WHAT THE TASK REQUIRES: Please set down word for word every line from the one holding "HSE06@PBE run on" to the end of the data below, both included.

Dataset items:
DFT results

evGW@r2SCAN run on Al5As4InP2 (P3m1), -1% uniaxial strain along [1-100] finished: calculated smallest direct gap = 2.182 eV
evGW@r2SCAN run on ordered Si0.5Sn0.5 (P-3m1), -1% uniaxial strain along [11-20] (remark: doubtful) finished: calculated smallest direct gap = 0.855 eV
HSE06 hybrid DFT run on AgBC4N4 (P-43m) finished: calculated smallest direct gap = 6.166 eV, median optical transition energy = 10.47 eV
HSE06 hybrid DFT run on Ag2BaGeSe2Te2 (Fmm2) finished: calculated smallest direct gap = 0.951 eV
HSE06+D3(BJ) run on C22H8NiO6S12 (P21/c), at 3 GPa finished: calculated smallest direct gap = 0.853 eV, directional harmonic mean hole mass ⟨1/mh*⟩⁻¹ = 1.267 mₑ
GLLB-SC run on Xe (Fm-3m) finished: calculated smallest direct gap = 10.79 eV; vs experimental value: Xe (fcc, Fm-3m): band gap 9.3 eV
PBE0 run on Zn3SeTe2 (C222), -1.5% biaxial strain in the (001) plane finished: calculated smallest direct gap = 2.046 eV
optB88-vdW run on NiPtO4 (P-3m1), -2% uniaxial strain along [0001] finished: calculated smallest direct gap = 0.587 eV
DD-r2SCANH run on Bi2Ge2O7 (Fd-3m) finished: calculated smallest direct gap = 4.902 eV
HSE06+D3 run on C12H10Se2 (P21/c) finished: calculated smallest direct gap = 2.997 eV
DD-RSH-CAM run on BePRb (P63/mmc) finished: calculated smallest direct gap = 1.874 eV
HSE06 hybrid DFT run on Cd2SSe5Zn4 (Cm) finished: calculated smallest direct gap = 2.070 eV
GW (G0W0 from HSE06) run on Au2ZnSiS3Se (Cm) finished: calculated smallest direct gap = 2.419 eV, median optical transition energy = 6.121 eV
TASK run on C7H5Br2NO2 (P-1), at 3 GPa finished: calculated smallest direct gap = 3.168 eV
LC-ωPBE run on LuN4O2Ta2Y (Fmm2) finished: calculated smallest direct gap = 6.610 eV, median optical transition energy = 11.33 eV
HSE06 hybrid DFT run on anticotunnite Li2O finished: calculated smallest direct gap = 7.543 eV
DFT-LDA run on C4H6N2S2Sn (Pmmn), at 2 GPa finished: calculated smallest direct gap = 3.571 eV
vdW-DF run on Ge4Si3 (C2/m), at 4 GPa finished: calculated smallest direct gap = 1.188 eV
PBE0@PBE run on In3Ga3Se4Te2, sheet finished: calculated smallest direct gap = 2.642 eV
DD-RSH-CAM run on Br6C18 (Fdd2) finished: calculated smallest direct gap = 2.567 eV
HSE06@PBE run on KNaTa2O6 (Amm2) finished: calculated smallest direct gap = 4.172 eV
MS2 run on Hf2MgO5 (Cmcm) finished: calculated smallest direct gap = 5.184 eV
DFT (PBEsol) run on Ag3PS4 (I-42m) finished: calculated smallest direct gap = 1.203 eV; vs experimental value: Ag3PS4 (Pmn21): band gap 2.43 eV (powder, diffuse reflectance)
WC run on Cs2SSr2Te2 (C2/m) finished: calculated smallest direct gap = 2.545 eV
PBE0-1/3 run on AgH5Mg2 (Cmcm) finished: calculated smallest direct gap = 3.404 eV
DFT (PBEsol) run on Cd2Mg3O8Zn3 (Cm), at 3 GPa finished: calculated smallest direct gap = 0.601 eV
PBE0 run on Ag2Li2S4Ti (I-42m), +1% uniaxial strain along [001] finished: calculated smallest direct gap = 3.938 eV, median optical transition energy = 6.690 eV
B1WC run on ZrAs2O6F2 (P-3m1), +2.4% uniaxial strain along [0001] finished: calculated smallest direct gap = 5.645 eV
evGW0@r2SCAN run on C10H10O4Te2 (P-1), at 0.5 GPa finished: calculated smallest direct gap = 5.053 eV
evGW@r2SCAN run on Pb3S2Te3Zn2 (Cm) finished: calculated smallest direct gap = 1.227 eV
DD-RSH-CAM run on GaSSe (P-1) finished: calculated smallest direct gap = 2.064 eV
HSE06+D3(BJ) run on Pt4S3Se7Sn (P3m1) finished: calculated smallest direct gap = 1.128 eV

RESPONSE:
HSE06@PBE run on KNaTa2O6 (Amm2) finished: calculated smallest direct gap = 4.172 eV
MS2 run on Hf2MgO5 (Cmcm) finished: calculated smallest direct gap = 5.184 eV
DFT (PBEsol) run on Ag3PS4 (I-42m) finished: calculated smallest direct gap = 1.203 eV; vs experimental value: Ag3PS4 (Pmn21): band gap 2.43 eV (powder, diffuse reflectance)
WC run on Cs2SSr2Te2 (C2/m) finished: calculated smallest direct gap = 2.545 eV
PBE0-1/3 run on AgH5Mg2 (Cmcm) finished: calculated smallest direct gap = 3.404 eV
DFT (PBEsol) run on Cd2Mg3O8Zn3 (Cm), at 3 GPa finished: calculated smallest direct gap = 0.601 eV
PBE0 run on Ag2Li2S4Ti (I-42m), +1% uniaxial strain along [001] finished: calculated smallest direct gap = 3.938 eV, median optical transition energy = 6.690 eV
B1WC run on ZrAs2O6F2 (P-3m1), +2.4% uniaxial strain along [0001] finished: calculated smallest direct gap = 5.645 eV
evGW0@r2SCAN run on C10H10O4Te2 (P-1), at 0.5 GPa finished: calculated smallest direct gap = 5.053 eV
evGW@r2SCAN run on Pb3S2Te3Zn2 (Cm) finished: calculated smallest direct gap = 1.227 eV
DD-RSH-CAM run on GaSSe (P-1) finished: calculated smallest direct gap = 2.064 eV
HSE06+D3(BJ) run on Pt4S3Se7Sn (P3m1) finished: calculated smallest direct gap = 1.128 eV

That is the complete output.